When your dislike of the book takes the pleasure out of reading for you, it’s time to put it down. It’s hard to know when this is happening, but here are some good guidelines to gauge your reading behavior:

  • When you’d rather browse the internet aimlessly than read the book, it’s time to quit.
  • When you’d rather play with your phone than read the book on your commute, it’s time to quit.
  • When people ask you what you’re reading and you don’t want to talk about it, it’s time to quit.
  • When no plot twist imaginable (i.e., a character dying, or two characters falling in love, or an unpredictable act of nature, or a big reveal of a character’s identity, or whatever deus ex machina you can dream up) can redeem the book for you, it’s time to quit.
  • When you keep forgetting who the characters are, but you don’t care enough to go back and figure them out, it’s time to quit.

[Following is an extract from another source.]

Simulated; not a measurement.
{"title": "Selective deposition: Mo(CO)₆ [hexacarbonylmolybdenum] on a layer of the inhibitor OctPO₃H₂ [octylphosphonic acid] on bare W(110)", "layer": {"each_molecule_binds_by": "OctPO₃H₂ → PC₈H₁₈O₃* + ½ H₂", "molecules_in_the_full_cell": 8, "molecules_per_nm2": 5.4, "note": "The layer is taken as given here, whether or not it would form and last at a process's temperature."}, "notation": "A star marks what is bound to the surface, and an inhibitor's group is written as its formula in square brackets.", "series": [{"series": "Selective deposition: Mo(CO)₆ [hexacarbonylmolybdenum] on a layer of OctPO₃H₂ [octylphosphonic acid] on each surface", "what_changes": "the surface"}, {"series": "Selective deposition: each precursor on a layer of OctPO₃H₂ [octylphosphonic acid] on bare W(110)", "what_changes": "the precursor"}, {"series": "Selective deposition: Mo(CO)₆ [hexacarbonylmolybdenum] on a layer of each inhibitor on bare W(110)", "what_changes": "the inhibitor"}], "method": {"slab": "The slab was cut from the bulk crystal, with 4 atomic layers. The lowest 2 are held at the bulk's places. Its pattern was then repeated in a wider cell. Learned potentials proposed the layer's packing. For this record DFT relaxed all but the 42 held atoms of the slab's 324 (W₈₄P₈C₆₄H₁₄₄O₂₄), in a periodic cell of 12.94 by 12.94 Å at 118° (1.48 nm²) that is 37.5 Å high. Those atoms and that height are the full layer's.", "dft": "Plane-wave PAW DFT, with a cutoff of 540 eV (around which the plane waves fade out), a 2×2 mesh of k-points shifted from Γ by 0.5 and 0.5 of a step, Gaussian smearing of 0.2 eV and a dipole correction. Each gas is one molecule in a box, at the same cutoff. Structures were converged on r²SCAN+rVV10's own forces, to 0.05 eV/Å, or at worst 0.1, unless a doubt says otherwise, by our optimiser, in which a learned potential only chooses the next point. Each energy is then a single point with a search for lower electronic states, magnetic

  • When you’d rather go to sleep immediately than read before bed, it’s time to quit.
  • When you keep counting how many pages are left, it’s time to quit.
  • When you’re in a waiting room or an airport and you’d rather read magazines about cars, babies, quilting, D-list celebrities, birdhouse-building, literally anything else rather than read your book, it’s time to quit.

It’s hard enough to read amid all the demands and distractions of daily life. The book you’re reading shouldn’t make that endeavor any harder. If you get to a stage where the book is affecting the amount of time you spend reading or the enjoyment you get from reading, it’s time to move on. There are plenty of literary fish in the sea.